|Mission type||Weather satellite|
|Operator||NOAA / NASA|
|Mission duration||5 years (planned)|
12 years (achieved)
|Launch mass||2,105 kilograms (4,641 lb)|
|Start of mission|
|Launch date||25 April 1997, 05:49UTC|
|Launch site||Cape Canaveral LC-36B|
|End of mission|
|Deactivated||1 December 2009|
|Longitude||105° West (1997-1998)|
135° West (1998-2006)
60° West (2006-2009)
|Perigee altitude||35,983 kilometres (22,359 mi)|
|Apogee altitude||36,237 kilometres (22,517 mi)|
GOES-10, known as GOES-K before becoming operational, was an American weather satellite, which formed part of the US National Oceanic and Atmospheric Administration's Geostationary Operational Environmental Satellite system. It was launched in 1997, and after completing operations as part of the main GOES system, it was kept online as a backup spacecraft until December 2009, providing coverage of South America as GOES-SOUTH, and being used to assist with hurricane predictions for North America. It was retired and maneuvered to a graveyard orbit on 1 December 2009.
GOES-K was launched aboard an International Launch Services Atlas I rocket, flying from Launch Complex 36B at the Cape Canaveral Air Force Station. The launch occurred at 05:49 GMT on 25 April. Its launch was the final flight of the Atlas I rocket, which was retired in favour of the modernised Atlas II. At launch, the satellite had a mass of 2,105 kilograms (4,641 lb), and an expected operational lifespan of five years. It was built by Space Systems/Loral, based on the LS-1300 satellite bus, and was the third of five GOES-I series satellites to be launched. Following launch, it was positioned in geostationary orbit at a longitude of 105° West for on-orbit testing.

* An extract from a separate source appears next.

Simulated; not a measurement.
{"formula": "MnCrO4", "space_group": "C2/m", "property": "Bader charges", "method": {"name": "r²SCAN+U (U = 1.7 eV on Mn and 1 eV on Cr), with Bader's analysis of the density", "program": "our DFT code", "known_error": "In our tests on over 100 crystals, our DFT code's and VASP's mean charges of an element differed by 0.01 e in the median, and by about 0.3 e at most, in perchlorates, where our DFT code's match a calculation with all the electrons."}, "notes": ["Sites are numbered by element in the order of the structure's list, and are given only where an element's atoms differ by 0.05 e or more.", "A Bader charge is not an oxidation state: in a salt it's usually smaller, and in an alloy it also counts how the atoms share the space.", "Our own script averages the atoms' charges, and gives any maximum of the density on a bond between two like atoms of a non-metal or metalloid to those atoms.", "The remaining notes are on the crystal's structure and ground state.", "In our tests on oxides of divalent Mn or Ni, the gap in r²SCAN with a U was mostly too narrow, by up to 1.8 eV.", "r²SCAN+U can choose the wrong magnetic order, or give one to a crystal that really has none."], "caution": "The crystal's structure or ground state is in some doubt; see the notes after the results.", "values": {"mean_charges_e": {"Mn": 1.68, "Cr": 2.21, "O": -0.97}, "charges_of_unlike_sites_e": {"O1": -1.15, "O2": -0.92, "O3": -1.05, "O4": -0.9, "O5": -0.9}, "mean_basin_volumes_Å3": {"Mn": 9.6, "Cr": 7.2, "O": 15.2}}, "structure": {"cell": {"a": 10.07, "b": 9.298, "c": 6.844, "beta": 103.63}, "sites": [["Mn", "4g", 0, 0.1857, 0], ["Mn", "4i", 0.2084, 0, 0.3697], ["Cr", "4h", 0, 0.255, 0.5], ["Cr", "4i", 0.274, 0, 0.911], ["O", "4i", 0.1439, 0, 0.0372], ["O", "4i", 0.2106, 0, 0.6698], ["O", "8j", 0.0447, 0.1561, 0.3193], ["O", "8j", 0.1313, 0.352, 0.6039], ["O", "8j", 0.1381, 0.3545, 0.0249]], "relaxed_in": "r²SCAN+U (U = 1.7 eV on Mn and 1 eV on Cr)", "starting_structure": "a calculated one from the Materials Project"}, "ground_state": {"method": "r²SCAN+U", "program": "our DFT code", "energy_above_hull_meV_per_atom": 85, "magnetic_order": "antiferromagnetic"}, "notes_on_the_results": {"notes": ["The remaining notes are on the crystal's structure and ground state.", "Another structure of this formula, one built by analogy with a form of MnMoO₄, in space group P2/c, lies 39 meV per atom below the crystal.", "Another structure of this formula, a measured one (COD 4336422) in space group Cmcm, lies 17 meV per atom below the crystal."]}, "run_times": {"this_property": ["Our DFT code, r²SCAN+U single point with Bader charges (48 atoms, 72 k-points, spin-polarised): 3.9 min on 16 vCPUs (Intel Xeon)."]}}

During on-orbit testing, the system used to rotate the solar array in order to track the Sun started to malfunction. Early in testing it briefly stopped working twice, and then seventeen days into testing, it stopped completely. Following two months of analysis, it was determined that it had only stopped working in one direction, so the satellite was rotated 180 degrees, and the array operated in reverse. Because of this fault, testing lasted longer than originally planned, with the satellite finally being powered down for storage as a backup in June 1998, a process that was originally scheduled for August of the previous year. Less than a month later, it was reactivated after the attitude control system on the GOES-9 satellite started to fail. During July, it was prepared for operational service, before assuming GOES-WEST operations at the end of the month. In August, it was moved to a longitude of 135° West, where it relieved GOES-9. GOES-10 transmitted weather data while it was still moving, which required users to track the satellite in order to continue receiving data. This was the first time that a GOES satellite which was still operational was replaced.
GOES-10 was operated at 135° West until 27 June 2006, when it was replaced by GOES-11, as it was running low on fuel. It remained operational as a backup satellite until GOES-13 became operational, and was then moved to a new position at 60° West, from where it provided data on South America, and monitored "Hurricane Alley" to help predict hurricanes. In December 2007, it briefly took over GOES-EAST during an outage of GOES-12, although it remained at 60° West. This made it one of only two satellites to have been used as both GOES-EAST and GOES-WEST, the other being GOES-7. GOES-10 was retired on 1 December 2009 due to almost complete depletion of propellant. Remaining fuel was used to boost it into a graveyard orbit.